I stand as someone who, like a previous speaker, has been nominated as vice-convener of the cross-party group on the armed forces and veterans community and as the MSP for Moray, which I suspect has more Scottish veterans per head of population than any other part of the country, given the concentrated nature of the bases—RAF Lossiemouth and the Kinloss barracks, formerly RAF Kinross—and the size of the area.
Everyone who lives in Moray knows Scottish veterans. I have many friends who have served in the forces and we all know people who are either still serving in the forces or who have done so. Our veterans play a huge role in the community—they are an integral part of it. They help to underpin the local economy and they contribute to life in many other ways.

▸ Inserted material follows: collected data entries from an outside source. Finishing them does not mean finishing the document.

When Ba3CoN3 (#176) is calculated with r²SCAN, the net spin moment is 0.00 μ_B/atom. We ran r²SCAN on hemusite (Cu6SnMoS8) and found that its net spin moment is 0.00 μ_B/atom. When MgVO3 (P-1) is calculated with r2SCAN+U, the net spin moment is 0.00 μ_B/atom. We ran HSE06+D3 on MgCd4S5 (I-4) and found that its net spin moment is 0.00 μ_B/atom. When TiO(SO4) (titanyl sulfate) (#15) is calculated with r2SCAN+rVV10, the net spin moment is 0.00 μ_B/atom. When Y4Ga2O (Cmce) is calculated with r²SCAN, the net spin moment is 0.00 μ_B/atom. We ran HSE06+D3 on AuSb4Te7 (#164) and found that its net spin moment is 0.00 μ_B/atom. We ran r²SCAN on NdGa3(BO3)4 (R32) (remark: 4f moments left out) and found that its net spin moment is 0.00 μ_B/atom. We ran r2SCAN+U on BaMn2Si2O7 (#15) and found that its net spin moment is 0.00 μ_B/atom. We ran r²SCAN on NaGaP (P-3m1) and found that its net spin moment is 0.00 μ_B/atom. We ran r2SCAN+U on LiVF5 (#15) (remark: the magnetic order is undecided) and found that its net spin moment is 0.14 μ_B/atom. We ran r²SCAN on NiInF6 (#148) (remark: the magnetic order is undecided) and found that its net spin moment is 0.38 μ_B/atom. We ran GGA-PBEsol on Ta6Fe16Si7 (#225) and found that its net spin moment is 0.00 μ_B/atom. We ran r²SCAN on TiRu3O8 (#71) (remark: the magnetic order is undecided) and found that its net spin moment is 0.00 μ_B/atom. When Sc3MgAu4 (R-3m) is calculated with r²SCAN, the net spin moment is 0.00 μ_B/atom. We ran r2SCAN+U on CaMn2SnO6 (#146) and found that its net spin moment is 0.80 μ_B/atom. When TaAl2 (Immm) is calculated with r²SCAN, the net spin moment is 0.00 μ_B/atom. When In5Se8 (#216) is calculated with r2SCAN+rVV10 (remark: the magnetic order is undecided), the net spin moment is 0.04 μ_B/atom. We ran r2SCAN+U+rVV10 on LuWO4 (#2) and found that its net spin moment is 0.00 μ_B/atom. When AgCdVO4 (#62) is calculated with r2SCAN+rVV10, the net spin moment is 0.00 μ_B/atom. We ran r2SCAN+U on PaVO5 (#28) and found that its net spin moment is 0.00 μ_B/atom. When Y3Au4Ga7 (#71) is calculated with r²SCAN, the net spin moment is 0.00 μ_B/atom. We ran r²SCAN on Zn2GeSiAs4 (I-4) and found that its net spin moment is 0.00 μ_B/atom. We ran r2SCAN+rVV10 on Hf3CBi (Cmcm) and found that its net spin moment is 0.00 μ_B/atom.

Within HSE06 with spin-orbit coupling, orthorhombic ZnSiN2 (Pna21) (on the r2SCAN structure) is found to have a theoretical Eg (direct) of 5.17 eV. empressite (AgTe) was studied in r²SCAN, corrected for spin-orbit coupling, where its theoretical Eg (direct) equals 0.49 eV. As measured, it has a band gap of 0.73 eV (orthorhombic). Within PBE+D3, Mn3Sm2Sb4S12 (No. 12) (remark: D3 may have made this false; 4f levels left out) is found to have a theoretical Eg (direct) of 0.81 eV. When it is measured, the optical gap is 1.5 eV. defect stannite In2HgTe4 (on the r2SCAN+rVV10 structure) was studied in r²SCAN0, where its theoretical Eg (direct) equals 2.01 eV. Experiment gives it a band gap of 0.9 eV (defect stannite, single crystal, 300 K, direct, E perpendicular to c, electroreflectance). Mo4Y2O15 (No. 14) (on the r2SCAN structure) was studied in r²SCANh, where its theoretical Eg (direct) equals 4.64 eV. Ba4Ge3S9Cl2 (No. 173) was studied in B3LYP, where its theoretical Eg (direct) equals 4.02 eV. Measurements on it find a band gap of 2.91 eV (hexagonal). Bi2Cs3Br9 perovskite (on the r2SCAN+rVV10 structure) was studied in evGW0, where its theoretical Eg (direct) equals 4.31 eV. In experiments on it, the optical gap is 2.58 eV (layered vacancy-ordered triple perovskite, powder, 300 K, diffuse reflectance). layered perovskite Ti2La2O7 (No. 4) was studied in r²SCANh, where its theoretical Eg (direct) equals 4.24 eV. Measurements on it find a band gap of 4.05 eV (layered perovskite, powder, UV-Vis diffuse reflectance).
Simulation summary

Calculations on ordered Mg0.25Cd0.75Te (Amm2) with DFT-r2SCAN yield a theoretical bandgap energy of 1.52 eV.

{"formula": "α-quartz O2Si", "case": "complex formed by B at the Si position and Cu at an interstitial site, C1 geometry, q = +1", "xc": "RPBE at r²SCAN's lattice", "interatomic distance d_B–O from the defect B, averaged over 2 adjacent O atoms [Å]": 1.412}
Within PBEsol, ordered VTa0.5Nb0.5S4 (space group Immm) is found to have a calculated density of 4.787 g/cm³, a nearest-neighbor distance averaged over all atoms of 2.327 Å, a lattice constant a of 6.473 Å, a b-axis length of 8.190 Å, a c lattice constant of 8.275 Å and a mean Nb–neighbor distance (6 nearest neighbors) of 2.416 Å. ordered Hf0.5Zr0.5SiO4 (space group I-4m2) was studied in LDA, where its calculated density equals 5.935 g/cm³, its nearest-neighbor distance averaged over all atoms equals 1.700 Å, its lattice constant a equals 6.545 Å, its c lattice constant equals 5.929 Å, its mean Zr–neighbor distance (8 nearest neighbors) equals 2.178 Å and its mean Hf–neighbor distance (8 nearest neighbors) equals 2.167 Å.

First-principles data

Task: estimate the optB88-vdW//rev-vdW-DF2 result for the MoO(OH)I2 + H → MoOI2 + H2O reaction with all species adsorbed on Mo(321) (remark: the same calculation in rev-vdW-DF2 missed its lab check; a bond is so stretched that an adsorbate may be little more than its pieces; the path may rise further; the barrier may be far too high, as the path may not begin at the reactant's lowest pose; only an estimate, as no saddle converged).
Answer: reaction barrier referenced to the separately adsorbed reactants 2.02 eV

Q: What does rev-vdW-DF2 give for the reaction Ru(EtCp)* + H* → Ru* + EtCpH* on Ru(10-11) (EtCpH: 1-ethylcyclopentadiene) (remark: this method missed its lab check; the saddle is only one stage's, and another may be higher; DFT didn't follow the whole path)?
A: The reaction barrier referenced to the separately adsorbed reactants is 2.27 eV.

Task: estimate the r2SCAN+rVV10//rev-vdW-DF2 result for the reaction RhCp(CO)2* + O* → Rh(cyclo[CCHCHCHCH])(CO)2* + OH* on Rh(211) (remark: the same calculation in rev-vdW-DF2 missed its lab check; a bond is so stretched that an adsorbate may be little more than its pieces; the barrier may be far too high, as the path may not begin at the reactant's lowest pose; the slab's lower magnetic state isn't used).
Answer: reaction barrier referenced to the separately adsorbed reactants 1.54 eV

Q: What does r2SCAN+rVV10//rev-vdW-DF2 give for AlH3Cl* + IrCl2* → AlH2Cl* + IrHCl2* on Ir(111) (remark: the same calculation in rev-vdW-DF2 missed its lab check; a bond is so stretched that an adsorbate may be little more than its pieces; the barrier may be far too high, as the path may not begin at the reactant's lowest pose; only an estimate, as no saddle converged)?
A: The reaction barrier referenced to the separately adsorbed reactants is 0.47 eV.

formula & space group & case & functional & remark & surface energy [J m-2] \\
\hline
Sc6Cu5Zn & Cmmm & (010) surface, 13.7 Å film & SG4 & doubtful: it includes the strain energy of another functional's geometry & 1.46 \\
BaCF (010) & C2/m & 8.7 Å thick & PET-MAD-S 1.6 (machine-learned potential) & - & 0.57 \\
K$_2$IrO$_4$ (001) & C2/m & 17.4 Å thick & BEEF-vdW & doubtful: it includes the strain energy of another functional's geometry & 0.57 \\
Hf$_5$C$_4$N (010) & Immm & 4.6 Å thick & PBEsol & - & 2.07 \\
Sc$_3$IrO (10$\bar{1}$0) & R$\bar{3}$c & 7.0 Å thick & r2SCAN & - & 1.41 \\
Ti$_2$TaNbC$_3$ (11$\bar{2}$0) & R3m & 4.6 Å thick & r2SCAN & - & 3.37 \\
Ga$_4$NPAs$_2$ (100) & I$\bar{4}$2m & 13.3 Å thick & r²SCAN+D3(BJ) & - & 1.48 \\
MgY$_2$GeO$_6$ (11$\bar{2}$0) & R$\bar{3}$ & 5.4 Å thick & HSE06 & - & 1.07 \\
CrTiZrN$_3$ (110) & I4mm & 8.7 Å thick & HSE06 & doubtful: it includes the strain energy of another functional's geometry & 0.88 \\
La$_3$IrPt$_2$ (100) & C2/m & 6.9 Å thick & GAM & doubtful: it includes the strain energy of another functional's geometry & 0.67 \\
Y2PdAs2 & P63mc & (10-10) surface, 11.0 Å film & PBEsol & - & 1.63 \\
La$_3$BiSe$_2$ (10$\bar{1}$0) & P$\bar{3}$m1 & 11.4 Å thick & r2SCAN & - & 0.98 \\
TaSn$_2$ (010) & Fddd & 7.3 Å thick & LDA & doubtful: it includes the strain energy of another functional's geometry & 1.60 \\
RbNiBr3 & P63/mmc & (11-20) surface, 10.9 Å film & r²SCAN+rVV10 & not the ground state; doubtful: it includes the strain energy of another functional's geometry & 0.24 \\
CaYRhGa (010) & Amm2 & 6.0 Å thick & PET-OMAD-S (machine-learned potential) & - & 0.95 \\
Rh$_3$Ga (100) & I4/mmm & 5.7 Å thick & PBEsol & - & 2.34 \\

First-principles data

Q: What does HISS give for Cd_Al in alpha-Al2O3 (R-3c, no. 167) (overall spin moment 1 μB when the defect charge is 0, 0 μB when it is -1) (remark: from an extrapolated curve; such barriers missed their lab check, and real ones can be far lower)?
A: The classical activation energy for hole capture at charge -1, from the CC diagram is 0.14 eV.

Task: estimate the HSE06 result for Mn_Cu in cuprite (Cu2O) (remark: spin-orbit coupling matters here, and is left out; less sure for a partly filled d or f shell; this method missed its lab check).
Answer: transition level ε(0/+1) measured from the VBM 1.35 eV and transition level ε(0/+1) measured down from the CBM 0.68 eV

I welcome what the report says about the role that our veterans can play in plugging skills gaps. We should view our veterans as an enormous resource and we should help every man and woman who has served in the forces to fulfil their potential. The report refers to the fact that oil workers are being recruited as teachers. In Moray and elsewhere in north-east Scotland at the moment, there is a shortage of teachers. As highlighted in the report, I would like to see more done to attract veterans to retrain as teachers, which is one way in which they could help to plug some of the skills gaps in their local economy.
When we talk about Scottish veterans, we should also speak about their spouses and partners, who play a huge role in the local community. As Jackie Baillie said, if we give people the opportunity to work, train or develop their employability, it is a way of giving them self-worth and self-esteem and of allowing them to contribute to society and the economy and to lead productive lives. That is why this debate is so important.
Combat Stress was in the news today, talking about the deprivation experienced by many veterans. Scottish veterans are more likely to experience deprivation than veterans elsewhere in the United Kingdom. I am sure that Scottish ministers will want to look into that. Factors such as that vindicate the decision to create a Scottish veterans commissioner, who will address many of those issues. Parliament should take pride in that. On Combat Stress’s website, there is a long list of the difficulties that people can have in making the transition from military to civilian life. People can have work and relationship problems; they can feel numb and empty; they can feel suicidal; they might avoid people and places; and they might have panic attacks or feel isolated. That is why it is so important to support training and employment opportunities.
This month, Sacro is starting a veterans mentoring service in my constituency. Debi Weir, who has been employed by Sacro to run the project, sent me an email listing her new responsibilities. She says:
“The service is for military veterans who are currently in or are on the periphery of the criminal justice system. The service will work closely with the veteran to put an intensive support plan in place where strategies can be developed to cope with their specific needs. The aim of the service is to enable the service user to enjoy sustainable, independent living.”
There are many good projects out there. I am sure that the Scottish veterans commissioner will want to look at those in more detail in future and that ministers will want to learn more about projects such as the one in Jackie Baillie’s constituency, the one that I mentioned in my constituency and those in other members’ constituencies, so that we can help to encourage people to have productive lives and deal with the challenges that they face in making the transition from military to civilian life.
The veterans commissioner says in the foreword to his report:
“with the right leadership, attitudes and investment, we can do the very best by our veterans community. As its members come to be more fully recognised as valuable contributors to our society and economy, the benefits—for all of us—will be significant and worthwhile.”
That is a laudable aim that we all share. I hope that the minister will continue to do all that he can—it is also the responsibility of the UK Government to help and support Scottish veterans—to bring that vision to reality, and to help people to move on with their lives and contribute to society.